In my effort to increase my knowledge of the tools that comprise the linux command line, I've taken the time to review how to use regular expressions by reading a short guide written in 1991. Below are my notes.
***
Regular expressions are used to search for lines of text that match a specific pattern. RE's match text on a per line basis - they do not match patterns that start on one line and end on another.
Characters used for regular expressions can be placed into one of three categories: anchors, character sets, and modifiers.
Anchors are used to specify the position of the pattern in relation to a line of text. Character Sets match one or more characters in a single position. Modifiers specify how many times the previous character set is repeated.
I. Anchors
Two anchor characters are "^" and "$". They are used to match to the beginning and end of a line respectively.

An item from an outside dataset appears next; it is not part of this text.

"methods'_agreement_beyond_0.05_eV": {"on_each_member's_sign": {"agree": 3, "disagree": 0}, "on_each_pair's_order": {"agree": 3, "disagree": 0}}}, "barrier_eV": {"count": 4, "mean": {"r²SCAN": 1.44, "PBEsol": 1.4, "RPBE": 1.33}, "r²SCAN's_range": [0.14, 2.52], "r²SCAN's_standard_error": 0.54, "methods'_agreement_beyond_0.05_eV": {"on_each_member's_sign": {"agree": 4, "disagree": 0}, "on_each_pair's_order": {"agree": 5, "disagree": 1}}}, "activation_over_the_host's_own_atom_eV": {"count": 3, "mean": {"r²SCAN": 0.03, "PBEsol": 0.06, "RPBE": -0.06}, "r²SCAN's_range": [-1.73, 1.22], "r²SCAN's_standard_error": 0.9, "methods'_agreement_beyond_0.05_eV": {"on_each_member's_sign": {"agree": 3, "disagree": 0}, "on_each_pair's_order": {"agree": 3, "disagree": 0}}}}}, "hops": [{"hop": 1, "cell": 1, "between_sites_of": "Ta", "barrier_eV": {"r²SCAN": 2.13, "PBEsol": 2.34, "RPBE": 2.06}, "end_over_start_eV": {"r²SCAN": -0.53, "PBEsol": -0.21, "RPBE": -0.51}, "substitution_energy_eV": {"r²SCAN": 1.16, "PBEsol": 1.2, "RPBE": 1.06}, "binding_to_the_vacancy_eV": {"r²SCAN": -0.43, "PBEsol": -0.49, "RPBE": -0.39}, "activation_over_the_host's_own_atom_eV": {"r²SCAN": 0.6, "PBEsol": 0.86, "RPBE": 0.51}, "barrier_of_the_host's_own_atom_eV": {"r²SCAN": 1.95, "PBEsol": 1.97, "RPBE": 1.94}, "vacancy's_formation_energy_with_no_guest_eV": {"r²SCAN": 3.14, "PBEsol": 3.39, "RPBE": 2.72}, "log10_of_the_hop's_rate_per_s": {"100 °C": {"r²SCAN": -15.9, "PBEsol": -18.7, "RPBE": -14.9, "spread": 3.8}, "400 °C": {"r²SCAN": -2.8, "PBEsol": -4.3, "RPBE": -2.3, "spread": 2.0}}, "in_r²SCAN": {"with_no_vacancy": {"distance_from_the_site_Å": 0.3, "neighbours": {"N": {"count": 3, "shortest_Å": 2.09, "mean_Å": 2.19}, "Ta": {"count": 11, "shortest_Å": 2.77, "mean_Å": 3.07}}, "charge_e": -0.51, "volume_Å³": 19.3, "moment_μB": 0.0}, "at_the_start": {"neighbours": {"N": {"count": 2, "shortest_Å": 2.07, "mean_Å": 2.08}, "Ta": {"count": 9, "shortest_Å": 2.58, "mean_Å": 2.97}}, "charge_e": -0.66, "volume_Å³": 21.0, "moment_μB": 0.0, "atoms_near": "N 1.66 -1.24 0.05; N -2.04 0.34 0.21; Ta -1.37 -0.08 2.19; Ta -0.37 -2.62 0.91; Ta -1.66 2.27 0.46; N 0.83 -0.29 -2.79; Ta 0.94 2.10 1.83; Ta 2.90 0.45 0.27; Ta 1.63 -0.85 2.32; Ta -2.56 -1.38 -0.70; N 0.59 0.63 3.12; Ta 0.67 3.14 -0.88; Ta 2.40 -1.27 -1.96; N -2.01 -1.05 -2.55; N 2.46 2.53 0.22; N -0.52 -1.78 3.08"}, "at_the_top": {"neighbours": {"Al": {"count": 1, "shortest_Å": 2.69, "mean_Å": 2.69}, "N": {"count": 4, "shortest_Å": 2.1, "mean_Å": 2.26}, "Ta": {"count": 4, "shortest_Å": 2.68, "mean_Å": 2.85}}, "charge_e": -0.06, "volume_Å³": 21.0, "moment_μB": 0.0, "atoms_near": "N -1.24 -0.35 1.66; N 1.64 -0.95 -1.16; N -1.19 -1.70 -0.94; N -0.14 1.14 -2.17; Ta 1.32 2.26 0.56; Al 1.60 0.62 -2.07; Ta -1.00 1.57 2.04; Ta -1.76 -2.15 0.93; Ta 0.49 -2.50 -1.64; Al -2.40 -1.23 -2.28; N 2.76 1.88 -1.32"}, "moving_most_across_the_top": "the guest", "at_the_end": {"neighbours":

The characters "\<" and "\>" are anchors as as well, see the modifier section below for their details.
II. Character Sets
A simple character set is "hello", this will match "hello" anywhere in the text.
The "." wildcard matches any character.
Characters inside square brackets "[]" match to a character if the character equals any 1 of the characters inside the square brackets.
^[012345689]$ will match a single digit that is not the digit 7.
Square brackets can be used with a shorthand range notation. This shorthand notation can include multiple ranges.
^[0-9]$ is equivalent to ^[0123456789]$
[A-Za-z0-9_] will match a single number, letter, or underscore.
Multiple character sets can be combined by placing them adjacent to each other. Placing a "^" before a character set matches to all characters *except* what is in the brackets.
[aeiou][^aeiou] matches a vowel followed by a non-vowel.
To include a "-" in a character set one can place "-" directly after the opening square bracket. To include a "[" or a "]" one can use an escape backslash.
[-0-9] will match a "-" or a digit.
[-\]] will match a "-" or a "]".
III. Modifiers
The asterisk "*" matches zero or more copies of the previous character set. To match one or more of the previous character set, one can repeat the character set before placing the asterisk.
[0-9][0-9][0-9]* will match a number with 2 or more digits.
To match a character set to text that repeats that character set within a specific range of times, one can use "\{" and "\}". Note that this is an example of when a backslash, normally used to escape characters, causes a character to have a function within a regular expression. Backslashes enabling a special function occurs when the backslash is placed before a "<" or ">" or "{" or "}" or "(" or ")" or a digit.
[A-Z]\{3,5\} will match 3-5 upper case letters.
The possible values for x and y in \{x,y\} are 0-255. If the y value is omitted, the character set can be repeated x or more times. If the comma is also omitted then the character set must repeat exactly x times.
To search for words, character sets are placed between "\<" and "\>".
"\<[tT]he\>" will match the word "the" (but not to a word containing "the" such as "other".)
Backreferences - i.e. matching to a previously found pattern - are made using "\(,\)" and "\1".
"\([a-z]\)\1" will match two adjacent identical lower case letters.
Extended Regular Expressions
egrep and awk use extended regular expressions. ERE's do not have the characters whose special meaning are activated via backslash - "\{" , "\}", "\<", "\>", "\(", "\)" .
ERE's have two modifiers not found in basic regular expressions:
"?" matches to 0 or 1 instances of the character set before.
"+" matches to 1 or more isntances of the character set before.
Extended Regular Expressions have a special meaning for the "(" "|" ")" - these characters allow "or" functionaity - allowing one to match a choice of patterns.
"(From|Subject}" will match either "From" or "Subject".
===
After reviewing the guide I was left wondering: for basic regular expressions, how does one match a string that appears between x and y times in a row. For example:
Say I want to match to a line that contains 2-4 adjacent ha's and no more, i.e. either:
haha
hahaha
hahahaha
I discovered that one can combine the special characters "\(,\)" with the special characters "\{,\}"
A regex that matches the above three lines, and only the above three lines, is:
"^\(ha\)\{2,4\}$"